**ASSIGNED TASK**
Please give back word for word the lines of the material below between the line containing "With DFT-PBEsol, we obtain for Ba2SrGa2O6" and the line containing "Calculations on Co<sub>2</sub>RuSi<sub>2</sub>", inclusive.

**RECORDS FOR THE EXERCISE**
━━━━━━━━━━━━━━━━━━━━

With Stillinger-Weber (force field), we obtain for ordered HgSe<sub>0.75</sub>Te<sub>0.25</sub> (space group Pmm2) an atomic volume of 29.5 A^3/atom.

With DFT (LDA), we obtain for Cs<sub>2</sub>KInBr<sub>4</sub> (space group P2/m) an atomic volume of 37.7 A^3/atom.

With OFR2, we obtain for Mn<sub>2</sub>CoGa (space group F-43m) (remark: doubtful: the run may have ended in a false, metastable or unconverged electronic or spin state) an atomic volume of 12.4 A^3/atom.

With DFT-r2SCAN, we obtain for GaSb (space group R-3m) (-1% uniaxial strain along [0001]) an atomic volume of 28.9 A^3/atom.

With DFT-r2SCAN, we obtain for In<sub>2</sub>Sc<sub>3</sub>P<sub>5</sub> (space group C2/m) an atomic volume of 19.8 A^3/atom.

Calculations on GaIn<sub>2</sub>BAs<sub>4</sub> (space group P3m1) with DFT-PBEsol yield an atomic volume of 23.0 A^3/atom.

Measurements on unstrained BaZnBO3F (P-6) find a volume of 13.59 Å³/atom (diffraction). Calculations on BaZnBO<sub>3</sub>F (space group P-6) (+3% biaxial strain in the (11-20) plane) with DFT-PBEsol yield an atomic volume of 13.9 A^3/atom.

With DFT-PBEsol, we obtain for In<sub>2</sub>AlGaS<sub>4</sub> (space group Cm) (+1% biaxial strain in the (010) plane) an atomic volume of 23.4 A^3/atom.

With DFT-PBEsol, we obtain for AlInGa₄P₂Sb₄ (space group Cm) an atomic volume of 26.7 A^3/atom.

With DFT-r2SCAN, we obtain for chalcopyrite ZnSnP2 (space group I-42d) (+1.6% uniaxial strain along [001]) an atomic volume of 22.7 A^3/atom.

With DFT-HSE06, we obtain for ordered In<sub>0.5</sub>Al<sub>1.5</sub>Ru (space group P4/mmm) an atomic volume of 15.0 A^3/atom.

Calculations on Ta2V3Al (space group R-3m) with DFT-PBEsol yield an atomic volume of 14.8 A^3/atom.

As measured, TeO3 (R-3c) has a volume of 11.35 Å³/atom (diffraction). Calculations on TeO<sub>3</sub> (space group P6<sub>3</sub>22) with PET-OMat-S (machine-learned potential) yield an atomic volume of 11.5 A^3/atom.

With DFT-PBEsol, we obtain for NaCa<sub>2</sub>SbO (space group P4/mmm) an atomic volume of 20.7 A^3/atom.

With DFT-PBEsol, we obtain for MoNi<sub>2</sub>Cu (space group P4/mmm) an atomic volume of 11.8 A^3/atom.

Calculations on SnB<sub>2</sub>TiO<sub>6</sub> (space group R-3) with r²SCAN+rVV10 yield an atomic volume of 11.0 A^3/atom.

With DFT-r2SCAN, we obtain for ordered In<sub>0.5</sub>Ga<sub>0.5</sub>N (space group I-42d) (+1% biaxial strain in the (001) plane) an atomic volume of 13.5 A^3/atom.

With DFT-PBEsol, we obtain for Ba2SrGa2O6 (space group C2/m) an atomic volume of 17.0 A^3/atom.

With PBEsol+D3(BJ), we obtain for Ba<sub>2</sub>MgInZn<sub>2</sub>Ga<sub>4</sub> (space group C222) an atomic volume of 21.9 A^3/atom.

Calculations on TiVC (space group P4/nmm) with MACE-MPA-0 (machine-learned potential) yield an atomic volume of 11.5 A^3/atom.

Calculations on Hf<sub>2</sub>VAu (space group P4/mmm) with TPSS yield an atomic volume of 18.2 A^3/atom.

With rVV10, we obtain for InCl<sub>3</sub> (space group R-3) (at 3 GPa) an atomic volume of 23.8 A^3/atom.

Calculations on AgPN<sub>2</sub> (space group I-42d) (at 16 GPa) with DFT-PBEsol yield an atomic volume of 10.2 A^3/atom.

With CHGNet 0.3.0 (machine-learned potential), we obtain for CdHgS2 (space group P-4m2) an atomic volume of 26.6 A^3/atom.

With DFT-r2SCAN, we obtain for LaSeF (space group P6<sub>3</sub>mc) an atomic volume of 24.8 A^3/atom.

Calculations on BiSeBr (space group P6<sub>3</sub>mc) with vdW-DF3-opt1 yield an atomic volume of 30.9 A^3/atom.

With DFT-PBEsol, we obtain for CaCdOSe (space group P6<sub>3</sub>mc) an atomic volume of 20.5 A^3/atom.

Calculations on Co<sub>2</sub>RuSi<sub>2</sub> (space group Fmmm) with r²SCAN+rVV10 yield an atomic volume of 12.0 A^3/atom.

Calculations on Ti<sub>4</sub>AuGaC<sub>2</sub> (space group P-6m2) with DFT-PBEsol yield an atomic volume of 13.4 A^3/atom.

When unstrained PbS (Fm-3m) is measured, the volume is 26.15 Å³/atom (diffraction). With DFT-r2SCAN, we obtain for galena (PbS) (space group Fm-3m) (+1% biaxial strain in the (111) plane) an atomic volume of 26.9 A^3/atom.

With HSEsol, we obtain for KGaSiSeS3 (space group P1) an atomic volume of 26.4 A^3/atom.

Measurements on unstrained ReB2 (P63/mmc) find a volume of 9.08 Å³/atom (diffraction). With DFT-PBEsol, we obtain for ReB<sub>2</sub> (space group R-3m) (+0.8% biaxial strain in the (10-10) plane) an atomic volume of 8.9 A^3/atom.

━━━━━━━━━━━━━━━━━━━━

**WRITTEN ANSWER**
With DFT-PBEsol, we obtain for Ba2SrGa2O6 (space group C2/m) an atomic volume of 17.0 A^3/atom.

With PBEsol+D3(BJ), we obtain for Ba<sub>2</sub>MgInZn<sub>2</sub>Ga<sub>4</sub> (space group C222) an atomic volume of 21.9 A^3/atom.

Calculations on TiVC (space group P4/nmm) with MACE-MPA-0 (machine-learned potential) yield an atomic volume of 11.5 A^3/atom.

Calculations on Hf<sub>2</sub>VAu (space group P4/mmm) with TPSS yield an atomic volume of 18.2 A^3/atom.

With rVV10, we obtain for InCl<sub>3</sub> (space group R-3) (at 3 GPa) an atomic volume of 23.8 A^3/atom.

Calculations on AgPN<sub>2</sub> (space group I-42d) (at 16 GPa) with DFT-PBEsol yield an atomic volume of 10.2 A^3/atom.

With CHGNet 0.3.0 (machine-learned potential), we obtain for CdHgS2 (space group P-4m2) an atomic volume of 26.6 A^3/atom.

With DFT-r2SCAN, we obtain for LaSeF (space group P6<sub>3</sub>mc) an atomic volume of 24.8 A^3/atom.

Calculations on BiSeBr (space group P6<sub>3</sub>mc) with vdW-DF3-opt1 yield an atomic volume of 30.9 A^3/atom.

With DFT-PBEsol, we obtain for CaCdOSe (space group P6<sub>3</sub>mc) an atomic volume of 20.5 A^3/atom.

Calculations on Co<sub>2</sub>RuSi<sub>2</sub> (space group Fmmm) with r²SCAN+rVV10 yield an atomic volume of 12.0 A^3/atom.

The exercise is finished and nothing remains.